Imax production costs spiral out of control and a decision is made to ‘go digital’ to save the future of the company.
It is now impossible to buy a mobile phone without a camera. Manufacturers find it is cheaper to include cameras ‘for free’ than to offer the option of not having one. Quality approaches consumer digital cameras of just two years previous.

2007: Digital shakeout
Digital camera manufacturers suffer a massive shakeout. How do you compete with someone who gives the digital camera away ‘free’? The impact of the integration of cameras into mobile phones has created a price-cut vortex. After a bloody 12 months only three manufacturers survive.

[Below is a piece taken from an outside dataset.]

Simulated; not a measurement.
{"formula": "Pt3Ga2Sn", "space_group": "P2_1/m", "property": "optical response and colour of a metal", "method": {"name": "r²SCAN", "program": "dft", "known_error": "In our tests on 21 metals, its reflectance near 633 nm missed the measured one by 4 percentage points in the median, but by 19 to 28 in copper, TiN and AuAl₂, and in an earlier test by 38 in VN."}, "notes": ["The spectrum is that of independent particles, without local fields or spin–orbit coupling. The free electrons' damping isn't calculated, but taken as 0.1 eV. The transitions between bands are smeared by 0.1 eV, and their lifetimes, which would smooth peaks and dips, are left out.", "A reflectance is a flat surface's at normal incidence, and the colour is that of its mirror reflection in daylight. They and ε are means over polarisations. The film is free-standing and has that mean ε, and the sunlight is AM1.5G. The sphere is far smaller than the wavelength, and a value for a range is a mean over photon energy.", "The lowest plasmon is taken as the first energy at which ε₁ rises through zero with an ε₂ under 2, or under 5 if that zero is sharp. The strongest peak of energy loss can lie far higher. Over 8 eV ε₁ often grazes zero, so the plasmon can be many eV wide, and another zero could have counted. Its energy hasn't been tested against measurement."], "structure": {"cell": {"a": 6.434, "b": 4.085, "c": 8.288, "beta": 93.32}, "sites": [["Pt", "2e", 0.1798, 0.25, 0.1835], ["Pt", "2e", 0.2003, 0.25, 0.8417], ["Pt", "2e", 0.2657, 0.25, 0.5129], ["Ga", "2e", 0.8074, 0.25, 0.9837], ["Ga", "2e", 0.9019, 0.25, 0.6245], ["Sn", "2e", 0.5762, 0.25, 0.2911]], "relaxed_in": "r²SCAN", "starting_structure": "a calculated one from the Alexandria database"}, "values": {"unscreened_plasma_energy_of_free_electrons_eV": 5.15, "least_unscreened_plasma_energy_over_polarisations_eV": 3.67, "polarisation_of_plasmon_and_onset": "in the direction in which the crystal conducts best", "lowest_plasmon_eV": 15.68, "interband_onset_eV": null, "reflectance_percent": {"450 nm": 49, "550 nm": 50, "633 nm": 52, "650 nm": 53}, "permittivity_at_633_nm": {"ε1": -2.9, "ε2": 10}, "interband_ε2": {"0.5 eV": 60, "0.75 eV": 51, "1 eV": 37, "1.25 eV": 25, "1.5 eV": 18, "2 eV": 10, "3 eV": 12, "5 eV": 8.2}, "plasmonic_quality_−ε1/ε2_at_633_nm": 0.28, "colour_CIELAB": {"L*": 76, "a*": 1, "b*": 1, "C*": 1}, "sunlight_absorbed_by_an_opaque_piece_percent": 40, "daylight_through_a_10_nm_film_percent": 37, "width_of_hyperbolic_range_eV": 0.0, "absorption_of_a_small_sphere_in_water_um2_per_um3": {"400 to 700 nm": 16, "700 to 1350 nm": 5.9}, "mean_interband_ε2_from_800_to_2500_nm": 37}, "ground_state": {"method": "r²SCAN", "program": "dft", "energy_above_hull_meV_per_atom": 84, "magnetic_order": "none"}, "notes_on_the_results": {"notes": ["The free electrons' plasma energy is 5.15 eV (6.8 along b, 4.5 nearly perpendicular to the bc plane and 3.7 at 4° from c). The plasmon is given for light polarised in the direction in which the crystal conducts best. With the transitions between bands, the lowest plasmon lies at 15.68 eV, where that polarisation's ε₁ rises through zero and ε₂, with the free electrons' part, is 1.3.", "Up to 8 eV, the mean ε₂ of the transitions between bands has a local peak of 13 at 3.6 eV. For light polarised in the direction in which the crystal conducts best, the ε₂ of the transitions between bands is already over 1 at 0.3 eV, the lowest energy that is looked at, so no onset is given. A clear window, in which it stays under 1 just above the plasmon, is looked for only where the plasmon lies under 5 eV.", "At 633 nm, by axis, ε is −17 + 11i along b, 0.70 + 12i at 22° from a and 7.4 + 8.8i at 18° from c. Depending on the polarisation, the reflectance runs from 34 to 79%, a contrast of 45 points.", "The absorption of a small sphere of it in water has no strong, clear peak between 0.5 and 5 eV, but rises to 60 μm² per μm³ by 5 eV. The sphere's plasmon needs ε₁ near −3.5 and a small ε₂.", "From 1.26 eV to 4.40 eV, ε₁ is negative for one polarisation and positive for another. But to count as hyperbolic it has to be larger in size than ε₂ in both, and no such range is 0.05 eV wide. Within that stretch it comes nearest at 2.20 eV, where ε is −11 + 9.7i along b and 9.9 + 10i at 17° from c."]}, "run_times": {"this_property": ["r²SCAN single point with independent-particle optics (12 atoms, 280 k-points, 140-point k-mesh for the optics, 190 bands, k·p interpolation between the k-points): 84 s on 16 vCPUs (Intel Xeon)."]}}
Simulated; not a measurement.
{"molecule": "CH2SH", "what": "The cross section and rate for the ionisation of sulfanylmethyl radical by electrons, with its polarisability, in the gas", "formula": "CH3S", "smiles": "[CH2]S", "about": "Each species is calculated as one molecule in vacuum, in its lowest form found. Molecules are chosen to fill series, and some have never been made.", "series": ["The ions of the methyl radicals CH2X, in the gas"], "method": {"structure": "The lowest form found of the neutral, a doublet, from starts that the learned potential OrbMol-v2 proposed. It was relaxed in ωB97X-D3(BJ), in PySCF.", "cross_section": "The binary-encounter-Bethe (BEB) model of Kim and Rudd (Phys. Rev. A 50, 3954), a formula with no fitted constant, on the binding and kinetic energies of Hartree–Fock orbitals from PySCF 2.15.1. Those are in def2-TZVP. The highest level is moved to ωB97M-V's vertical ionisation energy, and the others keep Hartree–Fock's, which are often too deep. The rates depend strongly on those levels, so they're rougher than the peak. It's the total over all the ions that a collision gives, but leaves out excitation followed by autoionisation. Atoms beyond Ne have that basis uncontracted, and SBKJC core potentials, after Huo and Kim (Chem. Phys. Lett. 319, 576). Ionisation from those cores is left out.", "dipole_and_polarisability": "ωB97M-V without its VV10 term, in PySCF, with all electrons in x2c-TZVPPall and diffuse functions. The polarisability is the electronic part alone, from the dipole in small static fields."}, "checks_against_measurements": ["On 21 measured peak cross sections of main-group molecules (organics, etchants and a few radicals), BEB is off by a mean of 1.41 Å² (15.7%), which passes the limit of 20% that was set beforehand, as do its trends. Its mean signed error is -9.7%, and its largest is 3.71 Å². Its differences between related molecules are 37% off, and 21 of the 22 that are clearly not zero have the right sign.", "The rates, and the cross sections away from the peak, aren't checked.", "On 16 measured polarisabilities (of hydrides, halides, three metallocenes and OsO4), ωB97M-V is off by a mean of 0.31 Å³ (3.6%), which passes the limit of 6% that was set beforehand, as do its trends. It had no case like this one, so this counts as unchecked."], "vertical_ionisation_energy_eV": {"ωB97M-V": 7.6, "PBE0-D3(BJ)": 7.77, "r²SCAN-D4": 7.8, "B2GP-PLYP-D3(BJ)": 7.59, "CCSD(T)": 7.56}, "Hartree–Fock_orbitals_[binding_eV,kinetic_eV,electrons]": [[8.4, 27.7, 1, "moved to the ionisation energy"], [10.6, 17.8, 1], [12.9, 22.4, 2], [13.3, 23.0, 1], [15.0, 26.2, 1], [15.3, 27.0, 1], [17.2, 23.4, 2], [21.9, 27.9, 1], [23.4, 26.5, 1], [28.0, 18.5, 1], [29.0, 23.0, 1], [306.0, 435.9, 2]], "BEB_cross_section_Å²": {"8 eV": 0.0543, "10 eV": 0.34, "12 eV": 0.705, "15 eV": 1.47, "20 eV": 2.99, "30 eV": 5.05, "50 eV": 6.59, "70 eV": 6.78, "100 eV": 6.42, "200 eV": 4.89, "500 eV": 2.77, "1000 eV": 1.66}, "its_peak": {"eV": 66, "Å²": 6.78}, "BEB_rate_coefficient_for_Maxwellian_electrons_m³_per_s": {"kT = 2 eV": {"value": 4.1e-16, "with_the_methods'_highest_and_lowest_ionisation_energies": [3.7e-16, 4.2e-16]}, "kT = 3 eV": {"value": 2.3e-15, "with_the_methods'_highest_and_lowest_ionisation_energies": [2.2e-15, 2.4e-15]}, "kT = 5 eV": {"value": 1.2e-14, "with_the_methods'_highest_and_lowest_ionisation_energies": [1.2e-14, 1.2e-14]}, "kT = 10 eV": {"value": 5.3e-14, "with_the_methods'_highest_and_lowest_ionisation_energies": [5.2e-14, 5.4e-14]}}, "in_ωB97M-V": {"dipole_moment_D": 0.82, "mean_polarisability_Å³": 5.49}, "atoms_in_ωB97X-D3(BJ)_Å": "C 0.000 0.000 0.000; S 1.549 -0.712 -0.132; H -0.132 1.071 0.012; H -0.850 -0.665 -0.035; H 2.280 0.404 -0.034", "run_times": ["ωB97X-D3(BJ) relaxations of a neutral species, with its vibrations, and its single points in four functionals and with spin–orbit coupling, and its ions at that structure, its Hartree–Fock orbitals and its dipole in small fields, in PySCF (5 atoms): 86 s on 4 vCPUs (AMD EPYC)."]}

Fuji’s business crumbles. Having moved from a film-only business into digital cameras in the 1990s, they have now seen their new market assumptions destroyed and seek a radical new transition to future markets. Kodak makes a hostile bid for Fuji’s business, hoping to create a global imaging empire, but is pipped to the post by Europe’s Vodafone who snap up both Canon and Fuji.

2009: The End!
The last film projector in New York cinemas is de-commissioned. It is moved to Washington’s Smithsonian Institution with great fanfare.
Movies, music and images are now routinely stored and downloaded from the Internet – most commercial and personal content shares the same platform.
Any media, any language, any time, day or night. Bye bye film.